# TASK INSTRUCTIONS
Pull out every line with the word "Poisson" from the entries below.

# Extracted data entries
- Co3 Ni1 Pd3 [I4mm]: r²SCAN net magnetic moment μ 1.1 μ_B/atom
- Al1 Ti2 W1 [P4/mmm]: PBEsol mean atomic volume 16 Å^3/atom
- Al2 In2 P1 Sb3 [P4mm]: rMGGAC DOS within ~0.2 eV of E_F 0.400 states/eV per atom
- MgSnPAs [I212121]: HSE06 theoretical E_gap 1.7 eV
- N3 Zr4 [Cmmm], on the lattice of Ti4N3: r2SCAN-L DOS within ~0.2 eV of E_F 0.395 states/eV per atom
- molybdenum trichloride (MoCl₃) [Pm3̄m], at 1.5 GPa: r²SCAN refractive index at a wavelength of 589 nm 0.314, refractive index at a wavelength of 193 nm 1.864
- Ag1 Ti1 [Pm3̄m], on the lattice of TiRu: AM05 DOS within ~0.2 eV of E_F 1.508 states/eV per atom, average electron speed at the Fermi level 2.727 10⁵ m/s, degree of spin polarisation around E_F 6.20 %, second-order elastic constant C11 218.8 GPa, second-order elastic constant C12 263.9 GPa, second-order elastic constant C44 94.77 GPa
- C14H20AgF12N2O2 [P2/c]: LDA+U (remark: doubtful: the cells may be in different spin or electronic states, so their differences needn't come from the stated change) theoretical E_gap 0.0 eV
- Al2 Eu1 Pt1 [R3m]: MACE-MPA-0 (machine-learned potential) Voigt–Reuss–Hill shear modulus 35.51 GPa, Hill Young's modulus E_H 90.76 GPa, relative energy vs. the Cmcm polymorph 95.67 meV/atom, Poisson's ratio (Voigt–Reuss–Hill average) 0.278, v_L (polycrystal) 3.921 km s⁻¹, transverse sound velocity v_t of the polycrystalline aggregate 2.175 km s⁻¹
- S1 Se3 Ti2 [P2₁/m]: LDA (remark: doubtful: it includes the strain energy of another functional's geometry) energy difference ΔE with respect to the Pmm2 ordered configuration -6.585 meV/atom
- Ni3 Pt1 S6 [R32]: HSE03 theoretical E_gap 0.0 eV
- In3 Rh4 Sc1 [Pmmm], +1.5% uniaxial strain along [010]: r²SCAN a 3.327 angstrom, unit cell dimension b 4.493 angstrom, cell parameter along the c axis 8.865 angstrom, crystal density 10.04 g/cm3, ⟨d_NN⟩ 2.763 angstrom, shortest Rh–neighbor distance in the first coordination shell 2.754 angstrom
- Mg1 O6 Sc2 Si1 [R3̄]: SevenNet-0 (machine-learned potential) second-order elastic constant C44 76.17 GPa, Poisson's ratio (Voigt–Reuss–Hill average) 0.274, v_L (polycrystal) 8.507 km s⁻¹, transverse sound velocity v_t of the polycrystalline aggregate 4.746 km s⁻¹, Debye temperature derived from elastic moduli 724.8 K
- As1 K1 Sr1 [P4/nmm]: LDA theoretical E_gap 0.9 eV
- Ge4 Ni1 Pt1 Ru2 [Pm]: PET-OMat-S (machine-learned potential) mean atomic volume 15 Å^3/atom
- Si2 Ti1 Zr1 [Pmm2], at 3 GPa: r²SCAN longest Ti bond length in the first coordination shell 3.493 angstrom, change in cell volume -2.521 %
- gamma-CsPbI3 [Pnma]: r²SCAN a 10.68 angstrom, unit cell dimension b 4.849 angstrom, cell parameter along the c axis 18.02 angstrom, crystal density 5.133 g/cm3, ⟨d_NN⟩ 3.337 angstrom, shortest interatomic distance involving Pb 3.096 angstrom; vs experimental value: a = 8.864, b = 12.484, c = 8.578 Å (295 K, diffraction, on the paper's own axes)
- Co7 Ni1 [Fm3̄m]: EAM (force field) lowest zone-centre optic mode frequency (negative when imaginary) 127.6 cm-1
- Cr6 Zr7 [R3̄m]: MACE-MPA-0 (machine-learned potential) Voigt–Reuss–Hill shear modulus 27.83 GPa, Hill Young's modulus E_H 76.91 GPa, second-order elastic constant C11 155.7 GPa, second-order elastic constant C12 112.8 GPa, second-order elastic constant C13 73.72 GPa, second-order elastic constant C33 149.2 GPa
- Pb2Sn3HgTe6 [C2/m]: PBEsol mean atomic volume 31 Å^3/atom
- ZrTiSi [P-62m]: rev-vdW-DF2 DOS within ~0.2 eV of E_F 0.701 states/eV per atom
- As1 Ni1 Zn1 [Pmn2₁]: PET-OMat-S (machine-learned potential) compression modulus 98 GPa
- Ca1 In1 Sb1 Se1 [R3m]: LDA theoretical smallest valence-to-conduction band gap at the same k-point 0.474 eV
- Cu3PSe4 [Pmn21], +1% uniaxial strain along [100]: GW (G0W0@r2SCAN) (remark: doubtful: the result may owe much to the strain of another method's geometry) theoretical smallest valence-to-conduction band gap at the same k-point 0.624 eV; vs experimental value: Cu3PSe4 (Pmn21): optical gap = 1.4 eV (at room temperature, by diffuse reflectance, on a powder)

* * *

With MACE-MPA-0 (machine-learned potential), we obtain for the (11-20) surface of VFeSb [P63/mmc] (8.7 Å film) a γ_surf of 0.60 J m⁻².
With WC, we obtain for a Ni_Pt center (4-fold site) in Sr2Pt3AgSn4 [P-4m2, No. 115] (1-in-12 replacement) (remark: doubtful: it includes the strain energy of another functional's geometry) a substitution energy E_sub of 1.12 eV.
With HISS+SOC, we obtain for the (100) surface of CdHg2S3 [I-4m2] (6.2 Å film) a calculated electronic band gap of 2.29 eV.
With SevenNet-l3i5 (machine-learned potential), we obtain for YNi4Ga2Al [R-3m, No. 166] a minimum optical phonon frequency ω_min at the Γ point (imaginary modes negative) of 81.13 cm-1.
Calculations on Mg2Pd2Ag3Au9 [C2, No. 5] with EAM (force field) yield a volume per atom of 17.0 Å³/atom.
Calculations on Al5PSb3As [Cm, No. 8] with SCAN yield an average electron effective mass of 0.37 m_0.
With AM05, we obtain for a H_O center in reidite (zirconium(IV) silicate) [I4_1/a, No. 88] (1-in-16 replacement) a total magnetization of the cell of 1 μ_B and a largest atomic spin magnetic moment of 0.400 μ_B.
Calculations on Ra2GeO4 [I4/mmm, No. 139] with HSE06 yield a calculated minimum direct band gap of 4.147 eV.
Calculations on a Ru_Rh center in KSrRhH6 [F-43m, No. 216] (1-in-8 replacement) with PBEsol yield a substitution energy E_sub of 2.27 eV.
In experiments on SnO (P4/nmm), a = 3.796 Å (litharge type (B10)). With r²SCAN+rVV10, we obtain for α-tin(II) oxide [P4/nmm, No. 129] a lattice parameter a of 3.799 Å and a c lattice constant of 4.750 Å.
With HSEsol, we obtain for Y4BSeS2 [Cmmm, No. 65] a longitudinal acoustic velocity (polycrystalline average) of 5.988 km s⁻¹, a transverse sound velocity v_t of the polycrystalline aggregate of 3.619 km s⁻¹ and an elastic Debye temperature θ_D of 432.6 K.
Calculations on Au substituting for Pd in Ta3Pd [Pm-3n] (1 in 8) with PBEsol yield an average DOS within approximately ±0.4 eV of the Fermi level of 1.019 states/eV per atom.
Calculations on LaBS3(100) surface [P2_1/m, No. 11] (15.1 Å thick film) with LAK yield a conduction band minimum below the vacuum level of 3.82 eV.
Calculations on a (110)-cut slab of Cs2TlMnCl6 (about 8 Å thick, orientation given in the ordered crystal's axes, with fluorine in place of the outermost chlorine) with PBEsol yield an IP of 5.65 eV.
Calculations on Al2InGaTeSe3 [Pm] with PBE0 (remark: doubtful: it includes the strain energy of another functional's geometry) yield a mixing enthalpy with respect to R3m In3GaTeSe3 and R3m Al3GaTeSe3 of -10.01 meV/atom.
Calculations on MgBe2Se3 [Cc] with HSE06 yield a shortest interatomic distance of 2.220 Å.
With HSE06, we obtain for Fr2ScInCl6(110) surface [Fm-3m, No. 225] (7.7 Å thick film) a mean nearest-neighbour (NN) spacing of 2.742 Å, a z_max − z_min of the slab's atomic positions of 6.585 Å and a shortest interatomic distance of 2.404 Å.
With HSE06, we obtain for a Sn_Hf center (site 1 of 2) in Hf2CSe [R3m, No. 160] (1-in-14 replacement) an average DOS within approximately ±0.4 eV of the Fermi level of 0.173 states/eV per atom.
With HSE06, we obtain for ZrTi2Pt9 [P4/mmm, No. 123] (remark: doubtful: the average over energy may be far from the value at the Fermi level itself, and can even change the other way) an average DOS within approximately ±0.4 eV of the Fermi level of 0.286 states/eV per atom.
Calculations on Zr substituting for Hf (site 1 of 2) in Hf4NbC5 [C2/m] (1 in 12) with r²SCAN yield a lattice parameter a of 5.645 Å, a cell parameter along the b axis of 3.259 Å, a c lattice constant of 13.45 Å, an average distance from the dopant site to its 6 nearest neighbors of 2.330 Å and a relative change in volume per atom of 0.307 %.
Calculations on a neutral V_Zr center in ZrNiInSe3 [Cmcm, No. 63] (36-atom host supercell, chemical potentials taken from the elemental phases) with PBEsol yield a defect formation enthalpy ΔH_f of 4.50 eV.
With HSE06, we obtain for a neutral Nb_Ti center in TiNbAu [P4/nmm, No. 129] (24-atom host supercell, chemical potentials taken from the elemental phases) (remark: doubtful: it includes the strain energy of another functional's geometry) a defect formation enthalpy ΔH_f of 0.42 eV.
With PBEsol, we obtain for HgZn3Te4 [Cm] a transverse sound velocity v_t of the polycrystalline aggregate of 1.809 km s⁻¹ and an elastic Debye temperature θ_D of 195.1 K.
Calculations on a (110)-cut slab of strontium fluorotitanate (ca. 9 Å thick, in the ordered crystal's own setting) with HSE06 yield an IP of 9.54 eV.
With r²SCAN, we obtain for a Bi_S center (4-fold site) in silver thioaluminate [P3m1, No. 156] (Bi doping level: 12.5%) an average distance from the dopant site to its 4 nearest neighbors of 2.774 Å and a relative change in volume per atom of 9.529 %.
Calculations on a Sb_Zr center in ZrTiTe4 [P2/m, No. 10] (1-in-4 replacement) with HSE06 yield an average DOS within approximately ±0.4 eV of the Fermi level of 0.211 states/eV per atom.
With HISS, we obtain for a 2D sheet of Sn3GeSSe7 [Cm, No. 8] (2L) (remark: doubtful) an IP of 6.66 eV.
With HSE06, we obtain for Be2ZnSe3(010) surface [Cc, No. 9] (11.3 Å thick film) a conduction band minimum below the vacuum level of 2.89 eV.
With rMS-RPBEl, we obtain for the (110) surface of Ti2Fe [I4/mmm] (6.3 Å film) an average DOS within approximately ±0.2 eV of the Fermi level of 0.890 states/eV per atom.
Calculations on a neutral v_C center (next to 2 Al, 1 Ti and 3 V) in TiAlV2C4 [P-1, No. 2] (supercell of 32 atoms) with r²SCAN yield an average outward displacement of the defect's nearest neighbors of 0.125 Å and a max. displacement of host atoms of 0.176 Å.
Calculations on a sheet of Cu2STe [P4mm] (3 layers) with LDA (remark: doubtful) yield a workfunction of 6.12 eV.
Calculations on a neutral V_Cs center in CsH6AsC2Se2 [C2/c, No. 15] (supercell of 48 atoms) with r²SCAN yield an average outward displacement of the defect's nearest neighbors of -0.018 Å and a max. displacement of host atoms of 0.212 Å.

# COMPLETED TASK
- Al2 Eu1 Pt1 [R3m]: MACE-MPA-0 (machine-learned potential) Voigt–Reuss–Hill shear modulus 35.51 GPa, Hill Young's modulus E_H 90.76 GPa, relative energy vs. the Cmcm polymorph 95.67 meV/atom, Poisson's ratio (Voigt–Reuss–Hill average) 0.278, v_L (polycrystal) 3.921 km s⁻¹, transverse sound velocity v_t of the polycrystalline aggregate 2.175 km s⁻¹
- Mg1 O6 Sc2 Si1 [R3̄]: SevenNet-0 (machine-learned potential) second-order elastic constant C44 76.17 GPa, Poisson's ratio (Voigt–Reuss–Hill average) 0.274, v_L (polycrystal) 8.507 km s⁻¹, transverse sound velocity v_t of the polycrystalline aggregate 4.746 km s⁻¹, Debye temperature derived from elastic moduli 724.8 K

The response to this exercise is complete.